_Required work_
1. According to the Dean Mitchell text below, from which culture does he mainly draw his subjects?
2. List all the qualities on which the Dean Mitchell text says his reputation largely hinges.

_Page excerpt_
────────────────────────────────────────
Dean Mitchell’s Affirmation and Projection of Black Identity

BY OLIVER ENWONWU

Dean Mitchell is highly regarded as one of America’s greatest watercolourists. His reputation hinges largely on his superb craftsmanship, the emotional depth of his work, his avoidance of facile sentimentality, and an accomplished sense of formal design. Proficient in a wide range of media, including egg tempera, oil, and pastel, Mitchell engages with Black identity by drawing his subjects mainly from African-American culture.

Read more: https://www.omenkaonline.com/dean-mitchells-affirmation-projection-black-identity/

Dean Mitchell's Affirmation and Projection of Black Identity

BY OLIVER ENWONWU
April 09, 2019
in ARTINTERVIEW
1 Comment 

In this sixth part of our continuing series on artists in the diaspora who promote Black identity and pride through their work, we present American painter Dean Mitchell. Other artists presented in this series include Portuguese painter and designer Mario Henrique and Canadian artist Tim Okamura.
────────────────────────────────────────
_Source data_
{"r²SCAN+rVV10": [12.4, 12.4, 12.4], "rev-vdW-DF2": [12.4, 12.4, 12.3], "optB88-vdW": [12.3, 12.3, 12.3], "spread": [0.1, 0.1, 0.1]}, "log10_rate_of_first_reaching_its_product_per_site_per_second": {"r²SCAN+rVV10": [-22.4, -18.1, -15.2], "rev-vdW-DF2": [-28.2, -22.8, -19.1], "optB88-vdW": [-26.8, -21.6, -18.1], "spread": [5.8, 4.7, 3.9]}, "log10_rate_per_site_per_second": {"r²SCAN+rVV10": [-34.8, -30.5, -27.5], "rev-vdW-DF2": [-40.6, -35.2, -31.4], "optB88-vdW": [-39.1, -33.9, -30.4], "spread": [5.8, 4.7, 3.9]}}]}}, "on_the_layer_with_one_molecule_missing": {"the_layer_alone": {"room_above_the_roomiest_site_Å": 2.6, "work_function_eV": 3.8, "dipole_e_Å": 0.94}, "binding": {"doubts": ["Some of these results are doubtful; see the notes after them."], "value": {"quantity": "adsorption energy of the whole precursor, which is negative where it binds", "eV": {"r²SCAN+rVV10": -1.59, "optB88-vdW": -1.32, "rev-vdW-DF2": -1.07}, "agreement": "The slab's 3 methods with dispersion agree on the sign, and span 0.52 eV, or 33% of r²SCAN+rVV10's value."}, "held_by": "bonding of its Hf to an inhibitor's N and bonding of its Cl to the face's Cu", "shortest_distances_Å": {"its Cl to the face's Cu": 2.54, "its Hf to an inhibitor's N": 2.25}, "height_of_its_Hf_above_the_undisturbed_layer's_highest_heavy_atom_Å": -2.2, "bader_charge_of_the_bound_molecule_e": -0.06, "notes_on_the_results": {"doubts": ["The search moved inhibitors by up to 3.2 Å across the face, and the energies include that. No barrier to those moves was calculated, so the layer may block more than this shows."]}}, "reactions": [{"sort": "scission of its Hf–Cl bond", "equation": "HfCl₄ → HfCl₃* + Cl*", "outcome": "DFT converged a saddle, which in the learned potential leads from the whole precursor to the products.", "doubts": ["Some of these results are doubtful; see the notes after them."], "values": [{"quantity": "energy of the saddle, from the layer and the gas apart", "eV": {"r²SCAN+rVV10": -0.43, "optB88-vdW": 0.07, "rev-vdW-DF2": 0.15}, "agreement": "The slab's 3 methods with dispersion disagree on the sign, and span 0.58 eV, or 135% of r²SCAN+rVV10's value."}, {"quantity": "barrier, from the bound precursor to the saddle", "eV": {"r²SCAN+rVV10": 1.17, "optB88-vdW": 1.39, "rev-vdW-DF2": 1.23}, "agreement": "The slab's 3 methods with dispersion span 0.22 eV, or 19% of r²SCAN+rVV10's value."}, {"quantity": "that top less the same reaction's on the clean face, each from its own reactants apart, in its own cell and at its own best site, which needn't be the same one", "eV": {"r²SCAN+rVV10": 0.68, "optB88-vdW": 0.78, "rev-vdW-DF2": 0.79}, "agreement": "The slab's 3 methods with dispersion agree on the sign, and span 0.11 eV, or 16% of r²SCAN+rVV10's value."}, {"quantity": "reaction energy with all the products on the surface, from the layer and the gas apart", "eV": {"r²SCAN+rVV10": -0.4, "optB88-vdW": -0.27, "rev-vdW-DF2": -0.01}, "agreement": "The slab's 3 methods with dispersion agree on the sign, and span 0.39 eV, or 98% of r²SCAN+rVV10's value."}], "states": [{"state": "the reaction's top", "energy_eV": -0.43, "lengths_Å": {"Hf187–Cl189": 3.44, "Hf187–Cu87": 2.88, "Cl189–Cu86": 2.69}, "height_of_its_Hf_above_the_undisturbed_layer's_highest_heavy_atom_Å": -3.3, "bonded_neighbours_Å": {"Cu86": "9 Cu at 2.47 to 2.55, Hf187 3.16", "Cu87": "Cl191 2.44, 9 Cu at 2.47 to 2.59, Hf187 2.88", "Hf187": "N126 2.23, Cl188 2.35, Cl191 2.45, Cl190 2.47, Cu91 2.85, Cu87 2.88, Cu86 3.16", "Cl189": "Cu83 2.30, Cu84 2.31"}, "bader_charges_e": {"Cu86": 0.11, "Cu87": -0.02, "Hf187": 2.27, "Cl189": -0.55}, "work_function_eV": 3.63, "dipole_e_Å": 1.07}, {"state": "the products on the surface", "energy_eV": -0.4, "lengths_Å": {"Hf187–Cl189": 4.25, "Hf187–Cu87": 4.84, "Cl189–Cu86": 3.24}, "height_of_its_Hf_above_the_undisturbed_layer's_highest_heavy_atom_Å": -1.2, "bonded_neighbours_Å": {"Cu86": "9 Cu at 2.46 to 2.54", "Cu87": "9 Cu at 2.45 to 2.55", "Hf187": "N126 2.11, Cl191 2.29, Cl190 2.33, Cl188 2.36", "Cl189": "Cu83 2.27, Cu84 2.31, Cu82 2.50"}, "bader_charges_e": {"Cu86": 0.05, "Cu87": 0.08, "Hf187": 2.42, "Cl189": -0.53}, "work_function_eV": 3.59, "dipole_e_Å": 1.11}], "positions_Å": {"the reaction's top": "Cu83 -1.47 2.49 12.08; Cu84 0.70 3.78 12.07; Cu85 2.94 4.99 12.08; Cu86 0.75 1.24 12.16; Cu87 2.87 2.48 12.12; Cu90 0.72 -1.27 12.14; Cu91 2.90 0.01 12.11; N126 4.78 1.55 15.24; Hf187 2.64 1.21 14.69; Cl188 1.83 1.77 16.83; Cl189 -0.25 2.93 13.99; Cl190 0.68 -0.28 14.42; Cl191 2.94 3.61 14.28"}, "notes_on_the_results": {"doubts": ["The search moved inhibitors by up to 2.5 Å across the face, and the energies include that. No barrier to those moves was calculated, so the layer may block more than this shows."]}}, {"sort": "an attack at the N that anchors the inhibitor, with a ligand going to the face's Cu", "equation": "[C₆H₄N₃]* + HfCl₄ → Cl* + [C₆H₄N₃]HfCl₃*", "outcome": "Its products didn't keep their bonds as DFT relaxed them."}], "rates": {"celsius": [150, 250, 350], "gas_pressure_Pa": 10, "log10_collisions_with_a_site_per_second": [4.2, 4.1, 4.1], "the_whole_molecule": {"vibrations": "estimated", "entropy_of_adsorption_J_per_mol_K_at_250_C_and_1_bar": -171, "desorption": {"log10_prefactor_per_second_at_250_C": 16.8, "arrhenius_activation_energy_eV_at_250_C": {"r²SCAN+rVV10": 1.53, "rev-vdW-DF2": 1.01, "optB88-vdW": 1.25}, "log10_rate_constant_per_second": {"r²SCAN+rVV10": [-1.4, 2.1, 4.5], "rev-vdW-DF2": [4.8, 7.1, 8.7], "optB88-vdW": [1.9, 4.8, 6.7], "spread": [6.2, 5.0, 4.2]}}, "log10_share_of_sites_taken_if_it_did_not_react": {"r²SCAN+rVV10": [0.0, 0.0, -0.5], "rev-vdW-DF2": [-0.7, -3.0, -4.6], "optB88-vdW": [0.0, -0.7, -2.6], "spread": [0.7, 3.0, 4.1]}}, "reactions": [{"equation": "HfCl₄ → HfCl₃* + Cl*", "note": "By r²SCAN+rVV10 at 150 °C its product mostly falls back, so its rate rests on the assumed further step, and would be higher if that is quicker, as when its parts move apart on the metal or one of them desorbs.", "vibrations": "from the clean face and estimated", "over_its_transition_state_from_the_bound_molecule": {"log10_prefactor_per_second_at_250_C": 13.1, "arrhenius_activation_energy_eV_at_250_C": {"r²SCAN+rVV10": 1.21, "rev-vdW-DF2": 1.27, "optB88-vdW": 1.44}, "log10_rate_constant_per_second": {"r²SCAN+rVV10": [-1.3, 1.4, 3.3], "rev-vdW-DF2": [-2.0, 0.9, 2.8], "optB88-vdW": [-4.0, -0.7, 1.5], "spread": [2.7, 2.1, 1.8]}}, "log10_reverse_rate_constant_per_second": {"r²SCAN+rVV10": [12.5, 12.5, 12.4], "rev-vdW-DF2": [10.3, 10.6, 10.9], "optB88-vdW": [8.1, 8.9, 9.4], "spread": [4.4, 3.6, 3.0]}, "log10_rate_of_first_reaching_its_product_per_site_per_second": {"r²SCAN+rVV10": [-1.3, 1.4, 2.8], "rev-vdW-DF2": [-2.7, -2.1, -1.7], "optB88-vdW": [-4.0, -1.5, -1.1], "spread": [2.7, 3.5, 4.5]}, "log10_rate_per_site_per_second": {"r²SCAN+rVV10": [-13.8, -11.0, -9.6], "rev-vdW-DF2": [-13.0, -12.8, -12.6], "optB88-vdW": [-12.1, -10.3, -10.5], "spread": [1.7, 2.5, 3.0]}}]}}, "run_times": ["annealing of the layer with the learned potential PET-MAD and D3(BJ), 2 runs (186 to 199 atoms): 500 to 932 s each on 16 vCPUs (Intel Xeon).", "search for the precursor's poses on the layer with the learned potential PET-MAD and D3(BJ), 2 runs (191 to 204 atoms): 802 to 964 s each on 16 vCPUs (Intel Xeon).", "search for the precursor's reaction in the layer with the learned potential PET-MAD and D3(BJ), 5 runs (191 to 204 atoms): 4,567 to 5,712 s each on 16 vCPUs (Intel Xeon).", "r²SCAN+rVV10 relaxation of a molecule in the DFT code, with the learned potential PET-MAD choosing the steps (5 atoms): 25 s on 8 vCPUs (AMD EPYC).", "r²SCAN+rVV10 single point of a molecule in the DFT code, with a search for lower electronic states (5 atoms): 30 s on 8 vCPUs (AMD EPYC).", "r²SCAN+rVV10 relaxation, with the learned potential PET-MAD choosing the steps, 14 runs (186 to 204 atoms): 86 to 1,424 s each on 16 vCPUs (AMD EPYC, Intel Xeon).", "anneals by molecular dynamics, and relaxations with a learned potential, and not DFT, 6 runs (191 to 204 atoms): 59 to 184 s each on one shared H100.", "a run of the DFT code that needed more memory, 16 runs (191 to 204 atoms): 863 to 5,441 s each on 16 vCPUs (AMD EPYC, Intel Xeon).", "r²SCAN+rVV10 single point, with a search for lower electronic states, 2 runs (191 to 204 atoms): 861 to 960 s each on 32 vCPUs (AMD EPYC).", "r²SCAN+rVV10 single point, with a search for lower electronic states, 8 runs (186 to 204 atoms): 1,313 to 3,167 s each on 16 vCPUs (AMD EPYC, Intel Xeon).", "r²SCAN+rVV10 search for a saddle in the DFT code, with the learned potential PET-MAD choosing the steps, 4 runs (191 to 204 atoms): 425 to 7,057 s each on 16 vCPUs (AMD EPYC, Intel Xeon).", "rev-vdW-DF2 single point, with a search for lower electronic states, 3 runs (186 to 199 atoms): 659 to 1,009 s each on 16 vCPUs (AMD EPYC).", "optB88-vdW single point, with a search for lower electronic states, 3 runs (186 to 199 atoms): 620 to 4,258 s each on 16 vCPUs (AMD EPYC, Intel Xeon).", "rev-vdW-DF2 single point of a molecule in the DFT code, with a search for lower electronic states (5 atoms): 24 s on 8 vCPUs (AMD EPYC).", "optB88-vdW single point of a molecule in the DFT code, with a search for lower electronic states (5 atoms): 24 s on 8 vCPUs (AMD EPYC).", "rev-vdW-DF2 single point, with a search for lower electronic states, 7 runs (191 to 204 atoms): 451 to 1,616 s each on 32 vCPUs (AMD EPYC, Intel Xeon).", "optB88-vdW single point, with a search for lower electronic states, 7 runs (191 to 204 atoms): 478 to 823 s each on 32 vCPUs (AMD EPYC, Intel Xeon).", "r²SCAN+rVV10 held relaxation, with the learned potential PET-MAD choosing the steps (191 atoms): 273 s on 16 vCPUs (Intel Xeon)."]}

"Against 287 binding constants that were measured, or follow from measured constants, ωB97M-V's values with no outer waters were 8.1 powers of ten off on average (232% of their mean size), with a mean error of +8.0. The other methods' average misses were: PBE0-D3(BJ) 8.8, r²SCAN-D4 8.8, LC-ωPBE-D3(BJ) 8.8, CCSD(T) 9.5 (on 126). Between like-charged cases that differ only in the ion or the ligand, the 938 changes were off by 154% of their measured mean size, and 94% of the 490 of a power of ten or more had the right sign. Within one oxidation state, the 929 changes were off by 153% of their measured mean size, and 94% of the 481 of a power of ten or more had the right sign. The check of ωB97M-V, whose marks were 2 powers of ten, 50% and 85%, was missed. For the 51 with a ligand that we class, like this one, as binding by two donors, the mean error was +10.0, with a standard deviation of 5.2. For the 2 with this ion, the mean error was +16.8. Too few have this case's charges or this ligand to give an error for those.", "log₁₀ K of binding": {"ωB97M-V": 17.8, "PBE0-D3(BJ)": 19.3, "r²SCAN-D4": 17.6, "LC-ωPBE-D3(BJ)": 20.3, "CCSD(T)": 19.4}, "agreement": "The 5 methods agree in sign, and span 2.7, or 15% of ωB97M-V's value. They share the structures and the model of the water, whose errors aren't in that spread.", "in_another_continuum": {"ωB97M-V in C-PCM": 22.2}}], "free_energy's_parts_kJ_per_mol": {"ωB97M-V energy in a vacuum": -225.2, "ωB97M-V SMD solvation": 125.1, "B3LYP-D4 nuclear motion, with spin and symmetry": -1.6, "total with no outer waters": -101.7, "ωB97M-V change to the model with outer waters": 44.4, "total with 12 outer waters": -57.3}, "species": [{"species": "[Ga(H₂O)₆]³⁺", "spin": "singlet", "coordination_number": 6, "shape": "octahedral", "bonds_to_the_centre": [{"donor": "H₂O", "B3LYP-D4_lengths_Å": [1.991, 1.992, 1.993, 1.997, 1.997, 1.997], "ωB97M-V_bond_orders": [0.4, 0.4, 0.4, 0.41, 0.41, 0.41]}], "ωB97M-V_charges_e": {"Ga": 1.45, "H₂O, on average": 0.26}, "most_positive_proton": {"on": "O", "ωB97M-V_charge_e": 0.459, "B3LYP-D4_bond_length_Å": 0.974}, "ωB97M-V_levels_eV": {"highest filled": -13.334, "lowest empty": 0.024}, "ωB97M-V_dipole_D": 5.44, "ωB97M-V_SMD_solvation_energy_kJ_per_mol": -2002.0, "CCSD_T1_diagnostic": 0.0099, "B3LYP-D4_zero_point_energy_kJ_per_mol":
────────────────────────────────────────
_Answer list_
1. African-American culture.

2.
- His superb craftsmanship
- The emotional depth of his work
- His avoidance of facile sentimentality
- An accomplished sense of formal design